There are three types of patents, with each serving a specific purpose. These patents include:
— Utility patents: This is the most common type of patent and it may be granted to anyone who discovers or invents any new, useful product, article of manufacture, machine or useful improvement. In this definition, “useful” is the key word. If the invention is not considered useful, a patent will not be granted.
— Design patents: This patent can be granted to anyone who invents an original and ornamental design for a manufactured article.
— Plant patents: This patent may be granted to the person who discovers or invents a new variety of plant.

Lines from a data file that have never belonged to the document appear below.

{"formula": "Al3Pd2Nb", "sg": "P4/mmm", "xc": "r²SCAN", "average partial charge on niobium by Bader partitioning [e]": 0.05, "average partial charge on palladium by Bader partitioning [e]": -1.87, "average partial charge on aluminum by Bader partitioning [e]": 1.23}
{"formula": "Cr3Li3GeO8", "sg": "R-3m", "xc": "r2SCAN+U", "average partial charge on lithium by Bader partitioning [e]": 0.91, "average partial charge on chromium by Bader partitioning [e]": 1.83, "average partial charge on germanium by Bader partitioning [e]": 2.47, "average partial charge on oxygen by Bader partitioning [e]": -1.34}
{"formula": "Ni4Nb9Si", "sg": "I4/mcm", "xc": "r²SCAN", "average partial charge on niobium by Bader partitioning [e]": 0.54, "average partial charge on nickel by Bader partitioning [e]": -0.93, "average partial charge on silicon by Bader partitioning [e]": -1.13}
{"formula": "MgSiB2O6", "sg": "R-3", "xc": "r²SCAN", "average partial charge on magnesium by Bader partitioning [e]": 1.78, "average partial charge on silicon by Bader partitioning [e]": 3.35, "average partial charge on boron by Bader partitioning [e]": 2.43, "average partial charge on oxygen by Bader partitioning [e]": -1.67}
{"formula": "NiMnIn2O6", "sg": "P21/c", "xc": "r2SCAN+U", "average partial charge on nickel by Bader partitioning [e]": 1.35, "average partial charge on manganese by Bader partitioning [e]": 2.00, "average partial charge on indium by Bader partitioning [e]": 1.98, "average partial charge on oxygen by Bader partitioning [e]": -1.22}
{"formula": "maricite-type VMgAgO4", "xc": "r²SCAN", "average partial charge on silver by Bader partitioning [e]": 0.69, "average partial charge on magnesium by Bader partitioning [e]": 1.78, "average partial charge on vanadium by Bader partitioning [e]": 2.25, "average partial charge on oxygen by Bader partitioning [e]": -1.18}
{"formula": "C16H19BrO3", "sg": "P-1", "xc": "r2SCAN+rVV10", "average partial charge on carbon by Bader partitioning [e]": 0.19, "average partial charge on hydrogen by Bader partitioning [e]": 0.03, "average partial charge on oxygen by Bader partitioning [e]": -1.17, "average partial charge on bromine by Bader partitioning [e]": -0.08}
{"formula": "PtNiP", "sg": "P21/m", "xc": "r²SCAN", "average partial charge on nickel by Bader partitioning [e]": 0.27, "average partial charge on platinum by Bader partitioning [e]": -0.26, "average partial charge on phosphorus by Bader partitioning [e]": -0.01}
{"formula": "Ta4TiBa3O15", "sg": "Pc", "xc": "r²SCAN", "average partial charge on barium by Bader partitioning [e]": 1.63, "average partial charge on titanium by Bader partitioning [e]": 2.33, "average partial charge on tantalum by Bader partitioning [e]": 3.05, "average partial charge on oxygen by Bader partitioning [e]": -1.29}
{"formula": "Pt2CoS4", "sg": "Imma", "xc": "r²SCAN", "average partial charge on cobalt by Bader partitioning [e]": 0.77, "average partial charge on platinum by Bader partitioning [e]": 0.33, "average partial charge on sulfur by Bader partitioning [e]": -0.36}
{"formula": "NiCuZn5", "sg": "P4/mmm", "xc": "r²SCAN", "average partial charge on nickel by Bader partitioning [e]": -0.44, "average partial charge on copper by Bader partitioning [e]": -0.29, "average partial charge on zinc by Bader partitioning [e]": 0.15}
{"formula": "Li2MgHgF8", "sg": "Cmmm", "xc": "r²SCAN", "average partial charge on lithium by Bader partitioning [e]": 0.92, "average partial charge on magnesium by Bader partitioning [e]": 1.79, "average partial charge on mercury by Bader partitioning [e]": 1.79, "average partial charge on fluorine by Bader partitioning [e]": -0.68}
{"formula": "MnBiBa2O6", "sg": "Fm-3m", "xc": "r2SCAN+U", "average partial charge on barium by Bader partitioning [e]": 1.59, "average partial charge on bismuth by Bader partitioning [e]": 2.38, "average partial charge on manganese by Bader partitioning [e]": 1.92, "average partial charge on oxygen by Bader partitioning [e]": -1.25}
{"formula": "Sn2Ni4YLa", "sg": "P-6m2", "xc": "r²SCAN", "average partial charge on lanthanum by Bader partitioning [e]": 1.44, "average partial charge on yttrium by Bader partitioning [e]": 1.69, "average partial charge on nickel by Bader partitioning [e]": -0.68, "average partial charge on tin by Bader partitioning [e]": -0.22}
{"formula": "Sb2Br9", "sg": "P-3m1", "xc": "r2SCAN+rVV10", "average partial charge on antimony by Bader partitioning [e]": 1.68, "average partial charge on bromine by Bader partitioning [e]": -0.37}
{"formula": "YbPS4", "sg": "I41/acd", "xc": "r²SCAN", "average partial charge on ytterbium by Bader partitioning [e]": 1.87, "average partial charge on phosphorus by Bader partitioning [e]": 1.71, "average partial charge on sulfur by Bader partitioning [e]": -0.90}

The United States Patent and Trademark Office grants property rights to the inventor through a patent. A new patent is usually good for 20 years. While the patent is issued by the USPTO, it is up the person who received the patent to enforce it. The USPTO does not help patent holders with enforcement.
An attorney who is experienced in intellectual property matters can help you if you believe your patent is being infringed upon. You have a right to protect your intellectual property, even if it means taking someone to court. A patent attorney can help you through each step in the process and ensure that the application complies with the applicable regulations and statutes. Once the application is filed, you will have an automatic patent pending status that will protect your invention.